Sifting Through the Sands of Time
from the Courier Archives
140 Years Ago August 2 21, 1869
Beware of Circular Saws
while in Motion
On Monday last Mr. Merritt Miller, of Katonah, had one of his thumbs very badly cut, at the Plaining Mill and Machine Shop of Chadeayne and Lyon, by bringing it in contact with the circular saw while in motion. On Tuesday the machinist and engineer, Humphrey Mead, had a
thumb severed from the hand in the same shop.
90 Years Ago 2 August 22, 1919
Don’t Kill Snakes
There are few farmers hereabouts who look upon snakes as friends and object to having them killed. Now the United States Department of Agriculture experts are asking the people to refrain from killing harmless snakes… In New York City a Reptile Study Society has been organized for the same purpose of being kind to mankind’s legendary worst enemy…The reason is that the snakes eat various and sundry enemies of man, or rather, enemies of his food supply. They feed on insects, slugs, snails, as well as rats, mice and such.

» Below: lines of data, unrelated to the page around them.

Li3NiCoMnO6 (C2) was studied in BLYP, where its ΔE_f equals -1.7 eV per atom.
compound	space group	system	functional	remark	result	measured
W4S3Se5	Pm	+2.4% shear strain between [010] and [001]	r2SCAN+rVV10	-	orientationally averaged effective hole mass (harmonic average) 0.708 m0	-
TaSc$_3$O$_7$	Cmmm	-	PBE	-	orientationally averaged effective hole mass (harmonic average) 0.714 m0	-
Pb$_4$S$_2$SeTe	I$\bar{4}$m2	-	PBE	doubtful: the gap is so narrow that the bands may be inverted	orientationally averaged effective hole mass (harmonic average) 0.126 m0	-
InS	C2/m	+1% equibiaxial strain in (001)	r2SCAN+rVV10	-	orientationally averaged effective hole mass (harmonic average) 0.354 m0; strain-induced change in total energy 1.168 meV atom⁻¹; average in-plane stress (tensile positive) 0.804 GPa	-
HfMgO$_3$	P4mm	-	PBEsol	doubtful	orientationally averaged effective hole mass (harmonic average) 1.782 m0	-
Mo2S3Se	P3m1	-	LDA (VWN)	-	orientationally averaged effective hole mass (harmonic average) 0.838 m0	-
TiSiC$_2$	P3m1	-0.75% equibiaxial strain in (0001)	RPBE	-	orientationally averaged effective hole mass (harmonic average) 0.339 m0	-
GeSi3O8	C2	-	PBEsol	-	orientationally averaged effective hole mass (harmonic average) 2.406 m0	-
SbBO$_3$	P2$_1$/m	-	PBE	-	orientationally averaged effective hole mass (harmonic average) 2.096 m0	-
wurtzite AlSb	P6$_3$mc	-3% equibiaxial strain in (0001)	LDA	-	orientationally averaged effective hole mass (harmonic average) 0.238 m0; strain-induced change in total energy 21.53 meV atom⁻¹; average in-plane stress (tensile positive) -4.218 GPa	unstrained AlSb (F-43m): hole mass 0.4 m_e (mean value)
AlYIn$_2$N$_4$	Cm	-	PBE	-	orientationally averaged effective hole mass (harmonic average) 1.460 m0; Voigt–Reuss–Hill shear modulus 50.42 GPa; modulus of elasticity (Hill average) 133.7 GPa; polycrystalline Poisson's ratio ν (Hill average) 0.325; polycrystalline longitudinal sound velocity 5.947 km/s	-
KLiTa2O6	C2	+1% biaxial strain in the (010) plane	PBEsol	doubtful	orientationally averaged effective hole mass (harmonic average) 1.605 m0	-
SrCaAsI	Pmm2	-	LDA	-	orientationally averaged effective hole mass (harmonic average) 0.831 m0	-
TiPbCaSrO$_6$	I$\bar{4}$	-2.25% equibiaxial strain in (001)	PBEsol	doubtful	orientationally averaged effective hole mass (harmonic average) 3.406 m0	-
AlIn$_4$P$_5$	R3m	under uniaxial strain of +2% in the [0001] direction, other dimensions fixed	r2SCAN+rVV10	-	orientationally averaged effective hole mass (harmonic average) 0.215 m0	-
CdGa2S4	Fd-3m	-1.2% uniaxial strain along [001]	PBEsol	doubtful	orientationally averaged effective hole mass (harmonic average) 0.665 m0	unstrained CdGa2S4 (I-4): hole mass 0.59 m_e (single crystal, 10 K, analysis of measured exciton spectra)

Calculated properties

## Ba<sub>6</sub>Mg<sub>15</sub>Mn<sub>8</sub> [Fm-3m, no. 225]
PBE results
ΔH<sub>f</sub>: 0.16 eV per atom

Calculated properties

Cu₂GeO₃ (Cmc2₁) by PBEsol -> ΔH_f -0.91 eV per atom
Cs₅Tl₃Ni₈Cr₁₂O₄₈ (P1) by r²SCAN+U -> mean atomic volume 14.7 Å³ per atom
TaO₂Br (tantalum dioxybromide) (P4/mmm) by r²SCAN -> K_0 48 GPa
Mo2Tc (P-3m1) by r²SCAN -> mean atomic volume 15.2 Å³ per atom
karrooite (MgTi2O5) (Cmcm) by r²SCAN (remark: without LO-TO splitting) -> top zone-centre optical mode 792 1/cm; vs measured: highest zone-centre phonon = 784 cm⁻¹ (at room temperature, by Raman spectroscopy, on a powder)
barium nickel oxide (Ba₃NiO₄) (R-3) by r²SCAN+U -> mean atomic volume 18.5 Å³ per atom
BeTiGeO₅ (Pnma) by r²SCAN -> optical dielectric constant 4.39, min ω_opt(Γ) 55 1/cm, highest optical phonon frequency for q → 0 including the nonanalytic term 1119 1/cm
InAlTe₂IBr (P3m1) by HSE06 -> theoretical direct gap E_g^dir 2.22 eV, theoretical E_g (with SOC) 1.71 eV
sodium calcium lanthanum telluride (Na₆CaLaTe₂) (P4/nmm) by r²SCAN -> mean atomic volume 37.2 Å³ per atom
intermetallic TbNiAl₂ (Cmcm) by PBEsol -> mean atomic volume 17.4 Å³ per atom
Y5Th3B20 (P1) by r²SCAN -> magnetic moment 0.00 μB/atom
strontium mercury cadmium oxide (Sr₂Hg₃CdO₆) (P6₃/mcm) by SCAN -> ΔH_f -1.51 eV per atom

According to GFN1-xTB (tight binding), orthorhombic NbMo₃S₈ (No. 44) (+0.8% biaxial strain in the (010) plane) has a theoretical band-gap energy of 0.0 eV.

* Zn<sub>4</sub>Hg<sub>4</sub>S<sub>3</sub>Te<sub>5</sub> (P3m1), +1.2% uniaxial strain along [1-100]: DFT-PBEsol strain energy 0.427 meV atom⁻¹, uniaxial normal stress (compression negative) 0.475 GPa
* Cd<sub>4</sub>CsP<sub>3</sub> (R-3m): PBE0 computed E<sub>g</sub> 1.23 eV
* Eu3Pd6Sn5 (Pmmn): PBE+U magnetization M 1.52 μB per atom
* SbNbO<sub>4</sub> (Cmmm), at 8 GPa: PET-OMat-S (machine-learned potential) (remark: without LO-TO splitting) highest Γ-point phonon frequency 623 1/cm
Simulation summary

| crystal | space group | method | share of the lattice thermal conductivity that is tunnelling between modes at 300 K by the Boltzmann equation in r2SCAN+U [%] | mean width of the phonons, as a share of their frequency, at 300 K by the Boltzmann equation in r2SCAN+U [%] |
|---|---|---|---|---|
| TaNiO4 | I41md | Boltzmann equation in r2SCAN+U | 4.71 | 1.77 |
Calculated properties

Ba4Ag2Ga in R-3m, neutral Ba vacancy (5-fold site), 28-atom cell, from the pure elements / DFT-PBEsol / defect formation energy: 1.37 eV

With revTPSS, we obtain for a neutral N vacancy (next to 2 Nb and 4 Zr) in ZrNbN2 in Pmma (32-atom cell, from the pure elements) (remark: doubtful: it includes the strain energy of another functional's geometry) a formation energy of 2.95 eV.

Calculations on a neutral vacancy on the Nb sublattice (V_Nb) (site 2 of 2) in TiNb2Mo2N5 (titanium niobium molybdenum nitride) in P3m1 (40-atom supercell, elemental reference states) with PET-MAD-S 1.6 (machine-learned potential) yield a formation energy of 0.81 eV.

Calculations on a neutral vacancy on the Mo sublattice (V_Mo) in MoGaAs (molybdenum gallium arsenide) in Fmm2 (biaxially strained by +0.8% in the (110) plane, supercell of 27 atoms, pure-element chemical potentials) with LDA (remark: doubtful: it includes the strain energy of another functional's geometry) yield a formation energy of 1.98 eV.

With PBE+D3, we obtain for a neutral O vacancy (next to 2 Ge and 1 Sn) in SnGe2SiO8 in P2 (24-atom cell, from the pure elements) (remark: doubtful: it includes the strain energy of another functional's geometry) a formation energy of 3.91 eV.

With GGA-PBE, we obtain for a neutral Ge vacancy in KAgGeF6 in F-43m (36-atom cell, from the pure elements) a formation energy of 9.26 eV.

Calculations on a neutral Se-on-Te antisite (Se_Te) in HfSeTe in P3m1 (27-atom supercell, elemental reference states) with r²SCAN+D3(BJ) yield a formation energy of -0.85 eV.

Calculations on a neutral N interstitial in ZnGeN2 in P3m1 (36-atom cell, from the pure elements) with GGA-PBEsol yield a formation energy of 3.18 eV.

With r²SCAN, we obtain for a neutral In vacancy in InGaCuO4 in R3m (28-atom cell, from the pure elements) (remark: doubtful: it includes the strain energy of another functional's geometry) a formation energy of 6.71 eV.

With GGA-PBE, we obtain for a neutral Si interstitial in alpha-ThSi2-type LaSi2 in I41/amd (30-atom cell, La-rich) (remark: doubtful: it includes the strain energy of another functional's geometry) a formation energy of 4.06 eV.

Calculations on a neutral Te-on-Ga antisite (Te_Ga) in a sheet of gallium telluride (biaxially strained in plane by +2.4%, supercell of 36 atoms, tellurium-rich) with LDA (remark: doubtful: it includes the strain energy of another functional's geometry) yield a formation energy of 1.62 eV.

Calculations on neutral O in an interstitial position (O_i) in ordered In0.8Ga0.2As in Cm (30-atom supercell, elemental reference states) with GGA-PBE yield a formation energy of -0.95 eV.

With LAK, we obtain for a neutral vacancy on the Ta sublattice (V_Ta) in Li2TaNbO6 (lithium tantalum niobium oxide) in R3 (40-atom supercell, elemental reference states) (remark: doubtful: it includes the strain energy of another functional's geometry) a formation energy of 18.86 eV.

“Kill a snake”—this is one of the aphorisms of the Reptile Study Society and is supported by the Government—“and you destroy 100 pounds of wheat, because the number of rats and mice that would eat that much wheat in a year are just the number one snake would itself eat.”
80 Years Ago 2 August 23, 1929
Worcestor Annoyed by
Exuberence of Youth
One has but to delve into biography to discover that even the great were beset with human frailties just like less famous mortals. The daughter of the poet Longfellow, in her memoirs, tells how the children kept the community on edge. Longfellow’s neighbors did not invariably share his indulgence toward his children.
The lexicographer, Worcester, was a next door neighbor in Cambridge. A little pond, where the children skated, lay between the two places. The boys, of course, were noisy, which was not minded at home. But dictionary making is not like poetry and the dignified Worcester, disturbed, frequently came down and chased the children off his end of the pond, ordering them, in words not to be found in his dictionary, to keep their racket at home.